In a Medium post, titled, "My Plan to End Washington Corruption," published Monday, Warren laid out the details of her plan, which included closing "the loophole that allows federal judges to escape investigations for misconduct by stepping down from their post."
"Donald Trump's sister Maryanne Trump Barry resigned from the bench, ending an investigation into the Trump family's decades-long tax schemes, including potential fraud," Warren said. "Under my plan, investigations will remain open until their findings are made public and any penalties for misconduct are issued."
Barry resigned Feb. 11, less than two weeks after a court revealed that accusations against Barry were "receiving the full attention" of investigators. The president's sister stood accused of tax fraud, along with the president, that involved their father, Fred Trump, moving assets to allow his children to get a larger inheritance. This investigation came as a result of a New York Times article.
While both Trump family members were implicated in this scheme, Barry was the only one sued due to a lack of a statute of limitations on an ethics investigation into a judge.
When the judge resigned, the investigation ended. According to CNN, Barry will still receive her full pension, which could be in excess of $200,000 annually.

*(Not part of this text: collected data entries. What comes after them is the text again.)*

DFT results

clinopyroxene CaMnGe<sub>2</sub>O<sub>6</sub> by r2SCAN+U (remark: without LO-TO splitting) => highest-frequency Γ mode without LO–TO splitting 836 cm^-1
hcp Co (space group P63/mmc) by r²SCAN => thermal expansion coefficient along the a axis at room temperature 12.4 ppm/°C, thermal expansion coefficient along the b axis at room temperature 12.4 ppm/°C, c-axis CTE at room temperature 22.0 ppm/°C [expt.: linear thermal expansion coefficient = 12 10⁻⁶/K (hexagonal, in the basal plane, 298 K, measured at 60 C, reduced to room temperature), linear thermal expansion coefficient = 14 10⁻⁶/K (hcp (A3), along c)]
Ag2CdGeTe4 (space group I-4) by r2SCAN+rVV10 => frequency of the highest phonon mode 222 cm^-1, highest LO phonon frequency at Γ 221 cm^-1, average phonon frequency ⟨ω⟩ 108 cm^-1, Debye characteristic temperature from the first moment of the phonon spectrum 206 K, maximum phonon gap 47 cm^-1, E<sub>ZPE</sub> 20.0 meV/atom
monoclinic SbOSe (space group No. 5), calculated at 600 K by r2SCAN+rVV10 => median group velocity v<sub>g</sub> of the heat carriers in the most thermally resistive direction 1.0 km s⁻¹, median τ of heat-carrying phonons along the direction of lowest κ 3.0 ps
hexagonal germanium monosulfide (space group No. 186), calculated at 300 K by r2SCAN+rVV10 => lattice thermal conductivity 4.7 W/mK, phonon thermal conductivity of the isotopically pure crystal 4.8 W/mK, lattice contribution to the thermal conductivity with 100 nm grains 3.6 W/mK, thermal diffusivity due to phonons 2.9 mm²/s, isochoric volumetric heat capacity 1.63 MJ/(m³ K), heat-capacity-weighted anharmonic linewidth-to-frequency ratio in percent 2.7 [expt.: GeS (Pnma): thermal conductivity = 2 W/(m K) (single crystal, 298 K, approximate)]
RbH3P2O6 (space group P-1), at 300 K by r²SCAN => frequency below which phonons contribute 50% of κ<sub>L</sub> 42 cm^-1, frequency below which phonons contribute 90% of κ<sub>L</sub> 400 cm^-1
monoclinic Zn<sub>2</sub>SnTa<sub>2</sub>O<sub>8</sub> (space group No. 15) by r²SCAN (remark: has imaginary modes) => wavenumber of the most imaginary phonon mode -51 cm^-1, frequency of the highest phonon mode 799 cm^-1, highest LO phonon frequency at Γ 799 cm^-1
trigonal Ca<sub>2</sub>MgS<sub>3</sub> (space group No. 164), calculated at 600 K by r²SCAN => κ<sub>L</sub>,a 3.8 W/mK, b-direction phonon thermal conductivity k<sub>ph</sub> 3.8 W/mK, c-axis lattice thermal conductivity 4.5 W/mK
monoclinic Ca<sub>2</sub>TiTaO<sub>6</sub> (space group No. 12) by r2SCAN+U (remark: without LO-TO splitting) => highest-frequency Γ mode without LO–TO splitting 812 cm^-1
FeB-type titanium monosilicide, conduction-band electrons by HSE06 + spin-orbit coupling => maximum power factor divided by relaxation time at room temperature 6.9 ×10¹⁰ W/(m K² s), maximum power factor divided by relaxation time at 600 K 18 ×10¹⁰ W/(m K² s), maximum power factor divided by relaxation time at 900 K 21 ×10¹⁰ W/(m K² s)
orthorhombic CaAu<sub>2</sub> (space group No. 74) by PBEsol + spin-orbit coupling => EPC constant λ 0.27, Σλ_ν/λ for the three lowest phonon branches (ν = 1–3) 40 %, T<sub>c</sub> 0.00 K, superconducting Tc from anisotropic theory 0.00 K, phonon-enhanced Sommerfeld coefficient 3.0 mJ/(K² mol of formula units), density of states at the Fermi level for both spins 0.33 per eV per atom
tetragonal Cd<sub>4</sub>BeS<sub>5</sub> (space group No. 82) by r²SCAN => shortest Be–S bond length 2.14 angstrom, shortest Cd–S bond length 2.53 angstrom
Ba2EuTaO6 (space group R-3, rhombohedral) by r2SCAN and HSE06 => maximum polar LO phonon wavenumber 690 cm^-1
tetragonal CaLaON (space group No. 123) by r2SCAN + spin-orbit coupling (remark: The undoped crystal's own electrons and holes change the coefficient by 10 μV/K or more up to 10¹⁹ per cm³ at 600 K and up to 10²⁰ at 900 K, and the second set's often at heavier doping and lower temperature too. Those values, of which some even have their sign reversed, hang on the gap, and on giving electrons and holes the same relaxation time. r2SCAN usually makes a gap too narrow. HSE06 gives these bands a gap of 0.90 eV) => number density of carriers of each sign without doping at room temperature 4.3e+16 cm^-3, number density of carriers of each sign without doping at 600 K 2.3e+18 cm^-3, number density of carriers of each sign without doping at 900 K 1.2e+19 cm^-3
SrIrTeO6 (space group P312) by r²SCAN => average self-force constant of Sr 96 N/m, average self-force constant of Ir 657 N/m, average self-force constant of Te 638 N/m, average self-force constant of O 225 N/m
double perovskite Ba2CoWO6 by r2SCAN+U => average self-force constant of Ba 114 N/m, average self-force constant of Co 139 N/m, average self-force constant of W 601 N/m, average self-force constant of O 187 N/m
tetragonal Ca<sub>4</sub>BiPO (space group No. 107) by r²SCAN (remark: signs depend on the cell's orientation) => electronic contribution to the electro-optic coefficient r13 0.19 pm/V, electronic contribution to the electro-optic coefficient r33 -0.61 pm/V, electronic contribution to the electro-optic coefficient r51 0.21 pm/V
CmHBr2 (space group P63/mmc) by r2SCAN+rVV10 => rms displacement of Cm along c at 298 K 0.107 angstrom, Cm rms vibrational amplitude normal to the c-axis at 298 K 0.077 angstrom, H c-axis RMS displacement at 298 K 0.172 angstrom, u<sub>rms</sub>,⊥c(H, 298 K) 0.137 angstrom, Br c-axis RMS displacement at 298 K 0.104 angstrom, u<sub>rms</sub>,⊥c(Br, 298 K) 0.107 angstrom
In3AlN4 (space group Cm) by r²SCAN => Fröhlich binding energy for holes 67 meV, Fröhlich polaron binding energy E<sub>p</sub> (electron) 22 meV
Ca3AsN (space group Pnma) by r²SCAN => constant-volume temperature coefficient of the bandgap at room temperature -0.06 meV/K, constant-volume zero-point band-gap renormalisation -92 meV, phonon-induced band gap shift at room temperature (fixed lattice, including zero-point motion) -93 meV
ZrTeO5 (space group C2/c) by r²SCAN => convex hull distance ΔE<sub>hull</sub> 0.0 meV/atom, E<sub>coh</sub> per atom 5.33 eV atom⁻¹, mass per unit volume 5.61 g/cm^3, E<sub>form</sub> (SOC) -2.157 eV atom⁻¹
cubic Zn<sub>8</sub>Se<sub>7</sub>S (space group No. 216), holes by r2SCAN + spin-orbit coupling => maximum power factor divided by relaxation time at room temperature 7.6 ×10¹⁰ W/(m K² s), maximum power factor divided by relaxation time at 600 K 25 ×10¹⁰ W/(m K² s), maximum power factor divided by relaxation time at 900 K 45 ×10¹⁰ W/(m K² s)
olivine-type LiInSiO<sub>4</sub>, conduction-band electrons by r2SCAN + spin-orbit coupling => 900 K Seebeck coefficient when doped to 1e+18 carriers per cubic centimeter -526 μV K⁻¹, 900 K Seebeck coefficient when doped to 1e+19 carriers per cubic centimeter -329 μV K⁻¹, 900 K Seebeck coefficient when doped to 1e+20 carriers per cubic centimeter -150 μV K⁻¹
InAl4Sb5 (space group Imm2), holes by HSE06 + spin-orbit coupling => 900 K Seebeck coefficient when doped to 1e+18 carriers per cubic centimeter 580 μV K⁻¹, 900 K Seebeck coefficient when doped to 1e+19 carriers per cubic centimeter 384 μV K⁻¹, 900 K Seebeck coefficient when doped to 1e+20 carriers per cubic centimeter 200 μV K⁻¹, 900 K Seebeck coefficient when doped to 1e+21 carriers per cubic centimeter 71 μV K⁻¹
svyatoslavite (CAS2) by r²SCAN => piezoelectric stress coefficient e<sub>33</sub> maximized over crystal orientation 0.24 C m⁻², maximum d<sub>33</sub> over all directions 3.3 pC/N, maximum shear piezoelectric coefficient d 6.2 pC/N, absolute value of the hydrostatic piezoelectric charge coefficient 0.8 pC/N, piezoelectric voltage constant g<sub>33</sub> maximized over crystal orientation 52.4 mV m/N, highest thickness coupling coefficient k_t² 0.6 %
Sr6Y2Al4O15 (space group C2) by r²SCAN (remark: signs depend on the cell's orientation) => r22 Pockels coefficient 1.94 pm/V, r41 Pockels coefficient 0.45 pm/V, r32 Pockels coefficient -0.43 pm/V, r61 Pockels coefficient -0.38 pm/V, r12 Pockels coefficient 0.32 pm/V, r52 Pockels coefficient -0.16 pm/V
trigonal YScIrO<sub>6</sub> (space group No. 163) by r²SCAN => Y RMS displacement per axis at 298 K 0.073 angstrom, Sc RMS displacement per axis at 298 K 0.075 angstrom, Ir RMS displacement per axis at 298 K 0.058 angstrom, O RMS displacement per axis at 298 K 0.082 angstrom
monoclinic Pb<sub>3</sub>GeO<sub>5</sub> (space group No. 4) by r²SCAN => elastic constant C<sub>46</sub> 1.8 GPa
monoclinic Co<sub>2</sub>Si(P<sub>2</sub>O<sub>7</sub>)<sub>2</sub> (space group No. 15) by r2SCAN+U => average self-force constant of Co 167 N/m, average self-force constant of Si 787 N/m, average self-force constant of P 1035 N/m, average self-force constant of O 401 N/m
Fe2Ge3O8 (space group C2/m) by r2SCAN+U => Fe RMS displacement per axis at 298 K 0.075 angstrom, Ge RMS displacement per axis at 298 K 0.061 angstrom, O RMS displacement per axis at 298 K 0.071 angstrom
orthorhombic Ag<sub>2</sub>SnSe<sub>2</sub>S (space group No. 36) by r2SCAN+rVV10 and r2SCAN => largest squared electromechanical coupling factor for thickness-shear vibration 2.7 %, highest e<sub>31</sub>,f under substrate clamping 0.35 C m⁻², largest piezoelectric energy harvesting (PEH) figure of merit 1.0 GPa
rhombohedral ZnFeTi(PO<sub>4</sub>)<sub>3</sub> (space group No. 161) by HSE => optical dielectric constant 3.29, refractive index n 1.81, birefringence magnitude 0.000, optical reflectivity at photon energies below E<sub>g</sub> 0.084, high-frequency polarizability α<sub>∞</sub> 22.4 Å³ per formula unit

Barry was appointed to the Federal District Court in New Jersey by former President Ronald Reagan, and later to the 3rd U.S. Circuit Court of Appeals by former President Bill Clinton.
CNN reported that a lawyer for Trump called the accusations against his sister "extremely inaccurate."
Barry wasn't the only one Warren targeted
Warren also noted that "sexual assault and perjury complaints against Brett Kavanaugh were dismissed when he was confirmed to the Supreme Court," suggesting that she would find a way to make Kavanaugh, or at least justices who had been similarly accused in the future, eligible to be prosecuted after their confirmation.
Warren's plan also promised to target lobbyists, which she called the "corporate capture of our federal agencies," and to reform the country's legal system.